Jesus justified His disciples’ actions on the grounds that they were hungry and that their need superseded the technicalities of ceremonial law. When Jesus compared himself and His disciples to David and his men, Jesus was saying, in effect, “If you condemn me, you must also condemn David.” Jesus was not condoning disobedience to God’s law. Instead, He was emphasizing discernment and compassion in enforcing the ceremonial laws, something the self-righteous Pharisees did not comprehend. People’s needs are more important then technicalities (Barton).
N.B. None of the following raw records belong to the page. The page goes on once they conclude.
{"compound": "Ga2Rh3Si5", "space_group": "C2, monoclinic", "method": "ML-DFT-r2SCAN", "intraband plasma frequency [eV]": 2.77}
{"compound": "Au3ZrPt4", "space_group": "P4/mmm, tetragonal", "method": "ML-DFT-r2SCAN", "intraband plasma frequency [eV]": 4.69}
{"compound": "Zr3Cu5", "space_group": "I4/mmm", "method": "ML-DFT-r2SCAN", "intraband plasma frequency [eV]": 2.99}
{"compound": "VNbPt6", "space_group": "P4/mmm, tetragonal", "method": "ML-DFT-r2SCAN", "intraband plasma frequency [eV]": 2.99}
{"compound": "IrPdZn", "space_group": "F-43m", "method": "ML-DFT-r2SCAN", "intraband plasma frequency [eV]": 6.53}
{"compound": "Se8Cr3", "space_group": "P63mc", "method": "ML-DFT-r2SCAN", "intraband plasma frequency [eV]": 1.15}
{"compound": "Mg2Zr3Cu", "space_group": "P4mm, tetragonal", "method": "ML-DFT-r2SCAN", "intraband plasma frequency [eV]": 3.30}
{"compound": "TaRh3Sc2", "space_group": "P4/mmm, tetragonal", "method": "ML-DFT-r2SCAN", "intraband plasma frequency [eV]": 5.07}
{"compound": "MnGa", "space_group": "P4/mmm", "method": "ML-DFT-r2SCAN", "intraband plasma frequency [eV]": 3.93}
{"compound": "Mg3HgSbPC2", "space_group": "Pmmn, orthorhombic", "method": "ML-DFT-r2SCAN", "intraband plasma frequency [eV]": 3.16}
{"compound": "Sr3Ca2", "space_group": "R3c, rhombohedral", "method": "ML-DFT-r2SCAN", "intraband plasma frequency [eV]": 1.70}
{"compound": "VRh6Ga", "space_group": "P4/mmm, tetragonal", "method": "ML-DFT-r2SCAN", "intraband plasma frequency [eV]": 4.78}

Within ML-r2SCAN, a-Al2O3 with a Ga3W overlayer (remark: a learned potential made the glass) is found to have a unrelaxed work of separation of 0.64 J/m². the LaPd5–gallium nitride (0001) interface was studied in ML-r2SCAN, where its interface energy equals 0.91 J/m². amorphous Se57Al43 oxynitride with 14% N was studied in ML-r2SCAN (remark: a learned potential made the glass), where its formation energy equals -2.01 eV/atom. Within ML-r2SCAN+rVV10 with HSE06 band edges, titanium nitride (001) deposited on cuprous oxide (111) is found to have an electron barrier of 0.61 eV.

ML-r2SCAN predicts that tetragonal CoFeMo2Pt4 (P4/mmm) has a cell volume per atom of 14 Å3/atom. ML-r2SCAN gives orthorhombic Ca6Co5Ge (Cmmm) a vm of 2.9 km s⁻¹.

# ML estimates (not calculations)

formula & space group & method & V-number \\
\hline
C12H6MgF2N2O4 & C2/c & ML-r²SCAN+rVV10 shifted to the HSE06 gap & 24.4 \\
RuAsSe & Pc, #7 & ML-r²SCAN shifted to the HSE06 gap & 7.7 \\
YCuP10H11C4Cl4 & P-1 & ML-r²SCAN+rVV10 shifted to the HSE06 gap & 18.6 \\
Ba4AcPrSb2O12 & P1 & ML-r²SCAN shifted to the HSE06 gap & 41.8 \\
Zn$_6$Tl$_2$Sr$_3$Cs$_6$S$_{17}$ & P$\bar{1}$, #2 & ML-r²SCAN+rVV10 shifted to the HSE06 gap & 9.3 \\
RbBCl$_4$ & Pnma, #62 & ML-r²SCAN+U+rVV10 shifted to the HSE06 gap & 56.0 \\
HgCa$_3$O$_4$ & Pmmn, #59 & ML-r²SCAN+rVV10 shifted to the HSE06 gap & 14.2 \\
RbKSi$_2$O$_5$ & P2$_1$/c, #14 & ML-r²SCAN shifted to the HSE06 gap & 72 \\
TiBi$_2$O$_5$ & P$\bar{1}$, #2 & ML-r²SCAN shifted to the HSE06 gap & 20.6 \\
GaBiO$_3$ & P6$_3$/mmc, #194 & ML-r²SCAN shifted to the HSE06 gap & 19.8 \\
C$_3$H$_8$NO$_6$SbZn & P2$_1$/c, #14 & ML-r²SCAN+rVV10 shifted to the HSE06 gap & 53.8 \\
YTlRb$_2$F$_6$ & P2$_1$/c, #14 & ML-r²SCAN shifted to the HSE06 gap & 45.1 \\
Cd$_2$Sb$_3$I & C2/c, #15 & ML-r²SCAN+rVV10 shifted to the HSE06 gap & 5.66 \\
HfNa$_2$SrF$_8$ & Pmmm, #47 & ML-r²SCAN shifted to the HSE06 gap & 100 \\
Hf$_7$H$_6$N$_6$O$_6$ & P$\bar{1}$, #2 & ML-r²SCAN+rVV10 shifted to the HSE06 gap & 23.1 \\
CdPbSrO$_2$Br$_2$ & Cm, #8 & ML-r²SCAN shifted to the HSE06 gap & 20.3 \\
C$_8$H$_{12}$CdN$_8$O$_4$ & P2$_1$/c, #14 & ML-r²SCAN+rVV10 shifted to the HSE06 gap & 27.0 \\
VMn$_2$NaH$_3$S$_4$ & C2/m, #12 & ML-r²SCAN+rVV10 shifted to the HSE06 gap & 8.6 \\
VSnAuF$_6$ & P1, #1 & ML-r²SCAN+U+rVV10 shifted to the HSE06 gap & 18.9 \\
PbBa$_2$O$_3$ & Cmcm, #63 & ML-r²SCAN shifted to the HSE06 gap & 13.5 \\
GdGeBi$_2$F$_{13}$ & I4/mmm, #139 & ML-r²SCAN shifted to the HSE06 gap & 54.3 \\
Mn$_3$TeO$_4$ & P2/c, #13 & ML-r²SCAN shifted to the HSE06 gap & 7.7 \\
ZrSrTeO$_6$ & P312, #149 & ML-r²SCAN shifted to the HSE06 gap & 41.6 \\
PtHf$_3$Pu$_3$Ba$_7$O$_{21}$ & P$\bar{1}$, #2 & ML-r²SCAN shifted to the HSE06 gap & 24.8 \\
Cs3Tl3CdTe3S2 & Pnma & ML-r²SCAN shifted to the HSE06 gap & 5.51 \\
ordered KBr$_{0.2}$Cl$_{0.8}$ & C2/m, #12 & ML-r²SCAN+rVV10 shifted to the HSE06 gap & 48.3 \\
MnLa$_3$O$_6$ & P$\bar{1}$, #2 & ML-r²SCAN+U shifted to the HSE06 gap & 23.7 \\
SnMg$_2$F$_6$ & P$\bar{3}$1m, #162 & ML-r²SCAN shifted to the HSE06 gap & 34.1 \\
MnRbGeCl$_5$ & C2/c, #15 & ML-r²SCAN+U+rVV10 shifted to the HSE06 gap & 19.0 \\
TcBeH$_9$ & Pm, #6 & ML-r²SCAN shifted to the HSE06 gap & 29.2 \\
ReFr$_3$Na$_2$O$_6$ & C2/m, #12 & ML-r²SCAN shifted to the HSE06 gap & 14.2 \\
HgK$_2$I$_2$F$_2$ & I4/mmm, #139 & ML-r²SCAN shifted to the HSE06 gap + SOC & 15.4 \\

In their legalist zeal, the Pharisees had added all kinds of restrictions to the Sabbath, and in so doing, they had forgotten God’s purpose in creating the day. The Sabbath was a day God mercifully provided as a day of rest for His people—a day to set aside the normal duties and obligations of work and spend time being refreshed by rest and worship. The Pharisees had added burden to what God intended to be blessing.
Jesus responded to the accusations of the Pharisees by simply reminding them that the Sabbath was created for the blessing of His people, by the mercies of God, to provide them a day of refreshment. God did not create people or the Sabbath in order to place impossible restrictions and burdens on their lives.
Matthew writes that Jesus borrowed from the Old Testament prophet Hosea (see Hosea 6:6). This point made by Jesus was
a direct thrust at the harsh and critical spirit of the Pharisees in the accusation that they had brought against His disciples. Jesus chides them for their lack of spiritual understanding of the Scriptures. If they had properly interpreted the words of Hosea (6:6), they would not have condemned His innocent disciples. In their lack of mercy, they harshly demanded compliance with their exacting rules (Edersheim).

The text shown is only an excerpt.